In both countries, the link between weight loss and breakfast is constantly debated. Every year, conflicting studies are released touting breakfast as a must for fighting obesity, or skipping breakfast as the key to keep weight down.
Andrew Brown, a scientist at the The University of Alabama at Birmingham Nutrition and Obesity Research Center, investigated more than 100 different studies in this area and found there was no clear link.
Breakfast in the UK- Cereal, tea and bread are the three most common breakfast items, though cereal and bread have been in long-term decline
- Eggs are now being eaten 13.7% more often at breakfast than they were a year ago - they feature in about one in 13 breakfasts - partly because of reports that they help people feel full for longer
- There has also been a 7.1% increase in bacon consumption at breakfast in the last six months
- One in three people regularly skip breakfast
- Consumption of on-the-go breakfast products - taken from home to be eaten elsewhere - was down 9% over the six months from December to May, compared with a year earlier
Source: The Grocer
"There's a halo around breakfast, that if you want to lose weight, you have to eat breakfast," Brown says. "[But] there wasn't a lot of good strong evidence to support it."

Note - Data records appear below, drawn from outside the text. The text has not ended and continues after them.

tetragonal GaBi (gallium bismuthide) in P4/nmm; BLYP; electronic density of states near the Fermi level (within about 0.2 eV): 0.338 states/eV per atom; mean Fermi speed: 6.213 10⁵ m/s
trigonal V3Co2NiSi3 in P3m1, neutral Si vacancy (Vac_Si) (next to 1 Co and 3 Ni), 36-atom cell, chemical potentials of the pure elements; r2SCAN+rVV10 (remark: doubtful: it includes the strain energy of another functional's geometry); defect formation energy: 4.64 eV
δ-Ni2Al3 in P-3m1, (0001) surface, 14.8 Å film; GGA-PBE; mean NN distance: 2.440 angstrom; film thickness t from the outermost nuclear positions: 13.18 angstrom; min. internuclear distance: 2.432 angstrom
monoclinic GaAl3B2As6 in Cm, substitutional Sn on the Al site (Sn_Al) (site 1 of 3), 1 of 9 replaced; GGA-PBE; a-axis length: 12.84 angstrom; unit cell dimension b: 3.851 angstrom; lattice constant c: 11.01 angstrom; average nearest-neighbor distance at the 4-coordinate dopant site: 2.584 angstrom; relative change in mean atomic volume: 1.487 %
TaNbMo2Se8, two-dimensional structure; GFN1-xTB (tight binding); electronic density of states near the Fermi level (within about 0.4 eV): 0.568 states/eV per atom
zinc-blende zirconium carbide, neutral O interstitial defect (O_i), C-rich case, periodic cell with 32 atoms; SCAN (remark: doubtful: it includes the strain energy of another functional's geometry); defect formation energy: -2.13 eV
trigonal Sn3CGe2(11-20) surface in P3m1, 8.1 Å slab; GGA-PBE; electron affinity (EA): 4.20 eV
monoclinic ordered Sn0.125Si0.875C in Pm, neutral C self-interstitial (C_i), 32-atom cell, chemical potentials of the pure elements; GGA-PBE; defect formation energy: 5.06 eV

Computed values

| compound | symmetry | case | functional | result | experiment |
|---|---|---|---|---|---|
| Ag2CdSn3Se2S6 | R-3m | neutral vacancy on the Ag sublattice | r2SCAN+rVV10 | change of the net moment by a vacancy 0.00 μB | - |
| BaAg2SiSeS3 | Cm | - | r2SCAN+rVV10 | theoretical band gap 1.19 eV | - |
| K2FeGeSi2O9 | P2_1/m | - | r2SCAN+U | energy of formation -2.30 eV per atom | - |
| Mo2GeC | R-3m | - | r²SCAN | density 8.54 g/cm³; cohesive energy 5.70 eV/atom; states at Fermi level 0.546 per eV per atom | - |
| YAlBr6 | P-1 | - | r²SCAN | energy of formation -1.70 eV per atom | - |
| Al2GeSb2SiO12 | Cmm2 | - | r2SCAN+rVV10 | shear modulus 150 GPa; Young's modulus 374 GPa | - |
| TlAgZn7Be7S16 | P1 | - | r2SCANh | energy of formation -0.98 eV per atom | - |
| MoP2S | P-1 | - | r²SCAN | net moment 0.00 μB per atom | - |
| pyrochlore Pb2Ta2O7 | Fd-3m | - | r2SCAN+rVV10 | shear modulus 93 GPa; Young's modulus 236 GPa | - |
| Zr2GeSiSe2(001) slab | P-4m2 | slab: large | RPBE | adsorption energy of CO by RPBE -0.08 eV | - |
| Sr3Co2O6 | C2/m | - | r2SCAN+U | net moment 0.00 μB per atom | Sr3Co2O6 (R-3c): saturation moment per atom 0.4091 μB (powder, in a saturating field, SQUID magnetometry) |
| copper(II) pyrovanadate(010) slab | Cmcm | - | r2SCAN+U+rVV10 | surface energy 0.34 J/m² | - |
| CsNO3 | Pnma | (100) surface | r2SCAN+rVV10 | surface energy 0.27 J/m² | - |
| TlSe-type InGaTe2 | - | - | r2SCAN+rVV10 | volume 29.8 Å³ per atom | - |
| La2Pt | Pnma | (101) surface | r²SCAN | surface energy 0.37 J/m² | - |
| Ba2CeThO6 | P2_1/c | - | r²SCAN | volume 17.7 Å³ per atom | - |
| Mg20Sb13 | P-3 | - | r2SCAN+rVV10 | density 4.04 g/cm³; energy above competing phases 31 meV/atom; cohesive energy 2.66 eV/atom; states at Fermi level 0.17 per eV per atom | - |
| GeTa2MoO7(AsO4)2 | P2/c | - | r2SCAN+D4 | energy of formation -2.11 eV per atom | - |
| KNaNb2Te4 | P21/m | - | HSE | theoretical band gap 0.00 eV | - |
| FeSbO3 | P2_1/c | - | r2SCAN+U | density 5.70 g/cm³ | - |
| GdHf16Ta(CN2)9N18 | P3m1 | - | r²SCAN | volume 12.4 Å³ per atom | - |
| BeZn2Si3As6(001) slab | C2 | - | r²SCAN | surface energy 0.90 J/m² | - |
| ZrSb3(001) slab | P2_1/m | - | r2SCAN+D4 | work function 4.34 eV | - |
| trinickel boride(021) slab | Pnma | non-spin-polarized | r2SCAN+rVV10 | surface energy 2.92 J/m² | - |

[DFT (r2SCAN)] orthorhombic PbRu2Th2 (Cmmm, orthorhombic): volume per atom = 24.0 Å³ per atom
[DFT (r2SCAN)] MnPd5Sn3 (P63/mcm): volume per atom = 17.0 Å³ per atom
[r2SCAN+rVV10] triclinic C15H11N3O6 (P-1, triclinic): volume per atom = 9.8 Å³ per atom
[DFT (r2SCAN)] Li2MnInS4 (P2/m): volume per atom = 17.6 Å³ per atom
[r2SCAN+rVV10] triclinic Bi3Ca (P-1, triclinic): volume per atom = 32.4 Å³ per atom
[r2SCAN+rVV10] Rb2AgScI6 (Fm-3m): volume per atom = 39.8 Å³ per atom
[r2SCAN+rVV10] Cs2PaNpS4 (P2/m): volume per atom = 29.4 Å³ per atom
[DFT (r2SCAN)] triclinic CuLi6B4O10 (P-1, triclinic): volume per atom = 9.4 Å³ per atom [expt.: CuLi6B4O10 (P1): volume = 9.40 Å³/atom (153 K, diffraction)]
[r2SCAN+rVV10] hexagonal magnesium telluride (MgTe) (P6_3/m, hexagonal): volume per atom = 40.0 Å³ per atom [expt.: MgTe (P63mc): volume = 33.00 Å³/atom (diffraction)]
[r2SCAN+U+rVV10] trigonal MnAgSbCl6 (P-31c, trigonal): volume per atom = 24.8 Å³ per atom
[r2SCAN+rVV10] Na3PaSn2Se6 (C2/m): volume per atom = 26.2 Å³ per atom
[r2SCAN+rVV10] rhombohedral silver cyanide (AgCN) (R3m, rhombohedral): volume per atom = 16.7 Å³ per atom
[DFT (r2SCAN)] orthorhombic Li2Mg2S3O12 (Pbcn, orthorhombic): volume per atom = 11.9 Å³ per atom [expt.: volume = 11.87 Å³/atom (diffraction)]
[DFT (r2SCAN)] tetragonal NpBiCeN2 (I4mm, tetragonal): volume per atom = 21.2 Å³ per atom
[r2SCAN+rVV10] monoclinic HgLiKSe2 (C2/m, monoclinic): volume per atom = 27.3 Å³ per atom
[DFT (r2SCAN)] MgRhIrZn (F-43m): volume per atom = 14.0 Å³ per atom
[DFT (r2SCAN)] Pd6SiBi2 (Immm): volume per atom = 18.8 Å³ per atom
[r2SCAN+rVV10] monoclinic NbPb2K3S6 (C2/m, monoclinic): volume per atom = 25.5 Å³ per atom
[DFT (r2SCAN)] orthorhombic Rh2CoTe2 (Ibam, orthorhombic): volume per atom = 17.3 Å³ per atom
[DFT (r2SCAN)] tetragonal Ru2CaBaSi2 (P4mm, tetragonal): volume per atom = 23.4 Å³ per atom
[DFT (r2SCAN)] orthorhombic Sb3O7F (Cmmm, orthorhombic): volume per atom = 11.9 Å³ per atom
[DFT (r2SCAN)] orthorhombic Ga2InAg5 (Immm, orthorhombic): volume per atom = 17.9 Å³ per atom
[DFT (r2SCAN)] trigonal SrTlIO6 (P312, trigonal): volume per atom = 15.3 Å³ per atom
[DFT (r2SCAN)] trigonal AgPtPd (P3m1, trigonal): volume per atom = 15.7 Å³ per atom
[DFT (r2SCAN)] triclinic Pu3CaCs2O12 (P-1, triclinic): volume per atom = 18.7 Å³ per atom
[r2SCAN+rVV10] monoclinic IrTl2KCl8 (P2/m, monoclinic): volume per atom = 26.9 Å³ per atom
[DFT (r2SCAN)] hexagonal platinum silicide (PtSi) (P6_3/mmc, hexagonal): volume per atom = 15.8 Å³ per atom [expt.: PtSi (Pnma): volume = 14.79 Å³/atom (diffraction)]
[DFT (r2SCAN)] tetragonal Ca4SiP (I4_1/amd, tetragonal): volume per atom = 28.3 Å³ per atom
[DFT (r2SCAN)] Sc4Ni3Al16 (P4/mmm): volume per atom = 16.3 Å³ per atom
[r2SCAN+rVV10] ScGeSe3 (Cmc21): volume per atom = 23.9 Å³ per atom
[DFT (r2SCAN)] tetragonal CuSrN (P4_2/mmc, tetragonal): volume per atom = 17.3 Å³ per atom [expt.: CuSrN (Pnma): volume = 17.92 Å³/atom (diffraction)]
[DFT (r2SCAN)] Li2Hg2TeO6 (C2/m): volume per atom = 13.3 Å³ per atom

What he and his colleagues did find was that American attitudes about breakfast have changed significantly over the last century.

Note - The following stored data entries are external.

{"compound": "Sn4GeSi7", "space_group": "Cm", "system": "-2% uniaxial strain along [010]", "method": "DFT-LDA", "density of states within about 0.4 eV of the Fermi energy [states/eV per atom]": 0.138, "E_strained − E_unstrained [meV per atom]": 2.737, "axial stress under uniaxial loading (tensile positive) [GPa]": -1.712}
{"compound": "trigonal TiZrHfN3", "space_group": "P3m1", "method": "r2SCAN meta-GGA", "density of states within about 0.4 eV of the Fermi energy [states/eV per atom]": 0.325}
{"compound": "rhombohedral Ga8P5Bi2Sb", "space_group": "R3m", "method": "PW91", "density of states within about 0.4 eV of the Fermi energy [states/eV per atom]": 0.117}
{"compound": "trigonal Mo3ReSSe7", "space_group": "P3m1", "method": "rev-vdW-DF2", "density of states within about 0.4 eV of the Fermi energy [states/eV per atom]": 0.264}
{"compound": "orthorhombic PbLi", "space_group": "Pmmn", "method": "DFT (PBE)", "density of states within about 0.4 eV of the Fermi energy [states/eV per atom]": 0.371}
{"compound": "orthorhombic WTa3Si8", "space_group": "Immm", "method": "DFT (PBE)", "density of states within about 0.4 eV of the Fermi energy [states/eV per atom]": 0.251}
{"compound": "monoclinic Al3B5As8", "space_group": "Pm", "system": "at 6 GPa", "method": "DFT-LDA", "density of states within about 0.4 eV of the Fermi energy [states/eV per atom]": 0.189}
{"compound": "trigonal Nb5TaN6", "space_group": "P3m1", "method": "r2SCAN meta-GGA", "density of states within about 0.4 eV of the Fermi energy [states/eV per atom]": 0.287}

Simulation summary

When Al (Fm-3m) is measured, the volume is 16.41 Å³/atom (diffraction).
Task: estimate the HSE06 result for aluminum [P6/mmm].
Answer: volume 16.9 Å³/atom

Task: estimate the r²SCAN result for PbVO2 [R-3m] (uniaxially strained by +2% along [11-20], zero transverse strain).
Answer: largest spin moment on one atom 1.588 μB

Task: estimate the HISS result for ordered Sn0.4Si0.6 [Imm2] (pressure: 6 GPa) (remark: doubtful).
Answer: calculated band gap 0.22 eV

Q: What does PET-OMat-S (machine-learned potential) give for Ni2CoCa2 [C2/m] (remark: not the ground state)?
A: The volume is 18.3 Å³/atom.

Q: What does GFN1-xTB (tight binding) give for Al2GaPAs2 [I-4m2] (-2% [001] uniaxial strain)?
A: The volume is 22.0 Å³/atom.

Task: estimate the GGA-PBEsol result for Sn3MgO4 [Cmcm].
Answer: density of states within about 0.4 eV of the Fermi level 0.164 states/eV per atom

Task: estimate the PET-OMat-S (machine-learned potential) result for SiO2 [Ibam] (-3.6% biaxial strain in the (010) plane).
Answer: energy relative to the unstrained cell 9.430 meV/atom and mean in-plane stress, positive in tension -3.331 GPa

Q: What does GGA-PBEsol give for AlGa3As2Sb2 [R3m]?
A: The volume is 25.7 Å³/atom.

Task: estimate the HSE06 result for kotulskite (palladium monotelluride) (uniaxially strained by +2.4% along [1-100], zero transverse strain).
Answer: density of states within about 0.2 eV of the Fermi level 0.395 states/eV per atom, energy relative to the unstrained cell 4.788 meV/atom and uniaxial stress, positive in tension 2.951 GPa

Task: estimate the HSE06+D3(BJ) result for BiSbSTe2 [Cm] (-2% [010] uniaxial strain).
Answer: calculated smallest direct gap 0.856 eV

Q: What does LDA (VWN) give for Sn2O3 [R-3] (+2.4% biaxial strain in the (0001) plane)?
A: The calculated band gap is 2.31 eV.

Task: estimate the rVV10 result for PtTiS2Se2 [P-3m1] (pressure: 6 GPa).
Answer: volume 18.9 Å³/atom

In historical literature from the early 1900s, "you've got these gigantic breakfasts with steak and eggs and oatmeal - so many calories - and it talks about that you must have this energy or you'll waste away, that you need to be able to be fuelled for your day," he says.
"And now we look at the narrative and we're telling people you have to eat in the morning so you don't weigh as much," he says. The theory just wasn't borne out in his study's data.
One thing experts do appear to agree on is the difficulty in determining just what, exactly, Americans do eat for breakfast on any given day. The reason? Most people, when surveyed, tend to lie about it to avoid negative judgement.
According to Balzer, what people say they eat says just as much about them as, say, their choice in fashion. They say "what they want you to hear," he says. "They want you to hear they're eating quinoa."